Read Erin’s first post here.

As promised in last week’s post, today I’d like to share with you the experience I had here in Texas that indirectly resulted in my becoming a blogger for the Red Cross.

If you’ve read my introduction, you already know that I’ve been involved with the Red Cross for more than 20 years. Nearly every class I’ve taken (outside of college), every certification I’ve received, and all of the volunteer work I’ve done has been through the Red Cross. Additionally, my entire professional career has been with the Red Cross. Keep this in mind as I go on…

This fall both of my kids attend preschool on Tuesday and Thursday mornings. As much as I’d like to return to work at the Red Cross, doing so isn’t in the cards right now thanks to my kids’ half-day school schedule. This half-day school schedule does allow me, however, to substitute teach.

To prepare for the upcoming school year, all of the lead and assistant teachers, as well as any substitute teachers who were interested, attended a child CPR/AED and first aid certification class. My Red Cross certifications in these areas had just expired, so recertifying by sitting through the class – even though I’ve taken and taught it countless times – seemed like a good idea.

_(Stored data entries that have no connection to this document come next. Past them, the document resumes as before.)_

DFT results

r2SCAN+rVV10 gives a substitutional lithium impurity at the cadmium site (Li_{Cd}) in orthorhombic cadmium diphosphide (1 in 8) (remark: doubtful) a net spin moment of the cell of 0.036 μB and a largest spin moment on one atom of 0.004 μB.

DFT results

Q: What does r2SCAN on HSE06 geometries give for Al substituting for Zr in baddeleyite (ZrO2) (charge 0, spin 1/2, about C1 symmetry, nucleus: O with 3 Zr at 2.03 to 2.18 Å, 2.98 Å from the atom with the most spin) (remark: a lower, rearranged state exists; in a test radical the isotropic part was over 25% off the all-electron value)?
A: The ¹⁷O isotropic hyperfine coupling constant is -4.61 MHz and the oxygen-17 anisotropic hyperfine constant b, defined by A∥ = a + 2b is -4.65 MHz.

Task: estimate the r2SCAN+rVV10 result for Mg-doped monoclinic ZrO2 (P21/c) with Mg on 3.12% of cation sites and charge-compensating vacancies on 1.56% of O sites (epitaxially strained to the (111) plane of the polar phase at +3% biaxial strain, in its own lowest-energy orientation, single Zr31MgO63 SQS).
Answer: density 5.829 g/cm³ and effective infrared-active mode frequency 335 cm^-1

Q: What does r2SCAN+rVV10//rev-vdW-DF2 give for the reaction 4/3 CoAl(s) + [CoCl2]2(g) → 10/3 Co(s) + 2/3 [AlCl3]2(g) (remark: this method missed its lab check, putting depositions too far uphill)?
A: The E_elec(products) − E_elec(reactants) is -4.08 eV, the Gibbs free energy change at 200 °C for gaseous reactants and products each at 1 bar is -3.56 eV, the Gibbs free energy change at 300 °C for gaseous reactants and products each at 1 bar is -3.46 eV and the Gibbs free energy change at 400 °C for gaseous reactants and products each at 1 bar is -3.36 eV.

Q: What does r2SCAN+rVV10 give for Mg-doped monoclinic Hf0.5Zr0.5O2 (P21/c) with Mg on 3.12% of cation sites and charge-compensating vacancies on 1.56% of O sites (epitaxially strained to the (001) plane of the polar phase at +2% biaxial strain, in its own lowest-energy orientation, single Zr16Hf15MgO63 SQS) (remark: not checked against measurements)?
A: The calculated electronic band gap (counting any defect levels) is 4.30 eV.

Task: estimate the ωB97M-V//ωB97X-D3(BJ) result for gaseous B(NH2)2 (name: diamidoboron) (remark: not checked against measurements).
Answer: IE_v 7.61 eV, adiabatic ionization energy 5.65 eV, adiabatic electron affinity Eea 0.06 eV and VDE of the anion 0.25 eV

Task: estimate the scalar-relativistic r2SCAN result for an isolated pair of neutral Cd and Te atoms (lowest electronic state found, spin-unrestricted).
Answer: ⟨S²⟩ at 1.4 Å 0.00, ⟨S²⟩ at 1.5 Å 0.00, ⟨S²⟩ at 1.6 Å 0.00, ⟨S²⟩ at 1.8 Å 0.00, ⟨S²⟩ at 2 Å 0.00 and ⟨S²⟩ at 2.2 Å 0.00

Task: estimate the r2SCAN+rVV10 result for polar o-phase (Pca21) Hf0.25Zr0.75O2 containing uncompensated O vacancies at a site concentration of 4.69% (fully relaxed (zero stress), one Zr24Hf8O61 SQS realization, single ferroelectric domain, Voigt axes 1 ∥ long lattice vector and 3 ∥ P counted from fluorite).
Answer: clamped-ion piezoelectric constant e33 0.66 C/m², e33^int -2.80 C/m² and frozen-ion elastic constant C33 402 GPa

Q: What does PBE0-D3(BJ)//ωB97X-D3(BJ) give for the gas-phase dissociative electron attachment e⁻ + Hf(EtCp)(NMe2)3 → Hf(NMe2)3⁻ + EtCp (remark: not checked against measurements)?
A: The 0 K thermochemical threshold energy is 4.08 eV.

Simulation summary

At the DFT-r2SCAN level, Ba2 Lu1 O6 P1 (Fm-3m) shows a minimum optical phonon frequency ω_min at the Γ point (imaginary modes negative) of 140.2 1/cm, an ε_∞ (isotropic average) of 4.162, a static refractive index n(0) averaged over directions of 2.040 and an optical birefringence (extraordinary minus ordinary) of 0.000.
According to DFT (LDA), Co1 Sn2 (I4/mcm) has a D(E) averaged from about 0.4 eV below to about 0.4 eV above E_F of 0.533 states/eV per atom.
At the optPBE-vdW level, B4 Pt1 V3 (Pmmm) shows a D(E) averaged from about 0.2 eV below to about 0.2 eV above E_F of 0.843 states/eV per atom.
According to DFT-PBEsol, Mg2 O7 V2 (C2/m) (lattice fixed to that of Cd2V2O7) has a calculated E_gap of 2.66 eV.
At the HISS level, C3 Ge1 Si3 Sn1 (Amm2) (remark: without LO-TO splitting) shows a maximum zone-center phonon frequency (no LO-TO splitting) of 796 1/cm.
According to PET-OMat-S (machine-learned potential), NaCuF6 (R-3m) (at 1.5 GPa) has an average volume per atom of 12.0 A^3/atom.
At the PBEsol+D3 level, zinc-blende GaAs (F-43m) (+2% biaxial strain in the (110) plane) shows an energy difference ΔE with respect to the unstrained lattice of 8.489 meV/atom and a ⟨σ_∥⟩ (tension positive) of 2.939 GPa.
According to GW (G0W0 from HSE06), Hf1 O8 Si2 Ti1 (I-4m2) has a calculated E_gap of 5.03 eV.
At the PET-OMat-S (machine-learned potential) level, TiAl3-type Pd3In (I4/mmm) shows an average volume per atom of 16.4 A^3/atom.
According to DFT-r2SCAN, Cl6 K1 Mg1 P1 (P312) (ε_biax = +1.2% in the (10-10) plane) has an average volume per atom of 27.7 A^3/atom.
At the BLYP level, Ca1 Ge4 Ir4 Sr1 (Cmmm) shows a D(E) averaged from about 0.4 eV below to about 0.4 eV above E_F of 0.321 states/eV per atom and an enthalpy of mixing ΔH_mix from the I4/mmm end members SrIr2Ge2 and CaIr2Ge2 of 5.200 meV/atom.
According to r2SCAN+SOC, Fr1 Se2 Y1 (R-3m) (uniaxial strain ∥ [11-20]: +1.6%) has a calculated E_gap of 2.09 eV.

Computed values

- Y3ScC2Te2 (P3m1), same cell size and shape as Y3ScC2Se2: DFT-r2SCAN nearest-neighbor distance averaged over all atoms 2.573 angstrom, mean distance between the tellurium site and the 6 closest atoms 2.949 angstrom
- RbNaZnS2 (C2/c), shear strain of +3.6% between the [010] and [100] directions: DFT-r2SCAN nearest-neighbor distance averaged over all atoms 2.616 angstrom, shortest Na nearest-neighbour distance 2.695 angstrom, longest center-to-vertex distance in the Na coordination polyhedron 2.747 angstrom
- alpha-VIr, under uniaxial strain of -1.5% in the [100] direction, other dimensions fixed: DFT-r2SCAN nearest-neighbor distance averaged over all atoms 2.469 angstrom, shortest Ir nearest-neighbour distance 2.630 angstrom, longest center-to-vertex distance in the Ir coordination polyhedron 2.923 angstrom
- La3In2Ga (P-3m1), under uniaxial strain of +1.5% in the [11-20] direction, other dimensions fixed: DFT-r2SCAN nearest-neighbor distance averaged over all atoms 3.342 angstrom, shortest Ga nearest-neighbour distance 3.331 angstrom, longest center-to-vertex distance in the Ga coordination polyhedron 3.384 angstrom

The instructor rose and walked to the front of the room. She introduced herself, and hit play on the DVD player to introduce the, wait for it, AMERICAN HEART ASSOCIATION Child CPR/AED and First Aid course. (Insert collective gasp here.)

Though the American Red Cross/American Heart Association rivalry isn’t as well known or vicious as say, the Boston Red Sox/New York Yankees rivalry, it’s a rivalry just the same. The two organizations have the same overarching goal – to train as many people as possible in the lifesaving skills of CPR, AED, and first aid – but are constantly competing with one another to be the most-trusted and most-used heart health and safety organization.

Sitting through the American Heart Association CPR course was brutal for me, a Red Crosser for two thirds of my life. I felt guilty and uneasy, and I kept looking over my shoulder, expecting to see my Red Cross peeps scowling at me from the dark shadows in the corners.

When I finally finished my last cycle of 30 compressions and two breaths – and saved my mannequin’s life, thank you very much – I grabbed my certification and raced out of the building, fearing that if I stopped to converse with anyone I’d end up having to “explain myself”. As I climbed into my car, I knew I had to make my way back to the Red Cross one way or another, if not as an employee, than as a volunteer.

One of these things is not like the others.

I’m curious – what led you to the Red Cross? What inspired you to become a part of the organization the first time around? What inspired you to return to the organization after time away?